Trainable Text-to-Speech Synthesis for European Portuguese

This dissertation implements a hidden Markov models (HMM) based text-to-speech (TTS) synthesis system for European Portuguese (EP). The work describes the different speech synthesis approaches and overviews the use of HMMs in speech synthesis. The history of HMMs in speech synthesis is outlined, the main techniques used to apply HMMs to speech synthesis are explained and the speech parameter generation algorithm is described. The implemented TTS system for EP is presented, together with an analysis of the EP language and phonetic inventory. The natural language processing (NLP) module is described, with a brief description of the use of maximum entropy (ME) in NLP and the results for EP. The EP language dependent module is described, referring to the language contextual factors and decision tree questions for phoneme clustering. A description of the speech synthesis module and of the training process of a synthesis system with the speech parameters generated from HMMs themselves is given. The results of the TTS system evaluation using a mean opinion score (MOS) test-set to test its acceptability and compare it with two other systems evaluate the system.
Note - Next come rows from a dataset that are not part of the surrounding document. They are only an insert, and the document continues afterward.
Computed values

monoclinic AuTa2 (C2/m, no. 12), using the V2Au cell parameters
functional: r2SCAN+rVV10
calculated band gap: 0.0 eV

cubic He (Im-3m, no. 229), at 2 GPa
functional: LDA+SOC
calculated band gap: 17.0 eV

tetragonal GeIn4Ti5 (P4/mmm, no. 123)
functional: r2SCAN meta-GGA
calculated band gap: 0.0 eV

zircon-type LuO4V (I4_1/amd, no. 141)
functional: HSE06 hybrid DFT
calculated band gap: 4.4 eV
observed: band gap 3.8 eV (single crystal)

trigonal Mg2Se3TeZn2 (P3m1, no. 156), using the Cd2Zn2Se3Te cell parameters
functional: WC
calculated band gap: 0.5 eV

monoclinic BiCoS3 (C2/m, no. 12)
functional: HSE06 hybrid DFT
calculated band gap: 1.1 eV

hexagonal N4Ti3Y (P6_3/mmc, no. 194), using the YHf3N4 cell parameters
functional: DFT (PBEsol)
calculated band gap: 0.0 eV

MgCd3Ga5 (Fmm2), +2.4% shear strain between [100] and [001]
functional: r2SCAN+D3(BJ)
calculated band gap: 0.0 eV

monoclinic Ge2S3Sn4Te3 (P2/m, no. 10), at 6 GPa
functional: HSE06 hybrid DFT
calculated band gap: 0.0 eV

AgPdNiGa (Pmmm)
functional: HSE06 hybrid DFT
calculated band gap: 0.0 eV

Nb2ZrS4Te2 (P-3m1)
functional: HSE06 hybrid DFT
calculated band gap: 0.0 eV

hexagonal Mo2PtSe2Te4 (P-6m2, no. 187)
functional: rev-vdW-DF2
calculated band gap: 0.0 eV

To improve the results, a speech corpus especially designed for context-based EP TTS systems is proposed and a subset of the complete corpus, organized in orthographic sentences together with their phonetic transcription are presented in the dissertation. Two other improvements to the system are suggested: a hybrid system based on the residual signal, in substitution for the pulse train used in the source-filter model of the speech synthesizer for the voiced sounds; and a method for dealing with foreign words, based on the mapping of phonemes from EP with phonemes of other languages or dialects.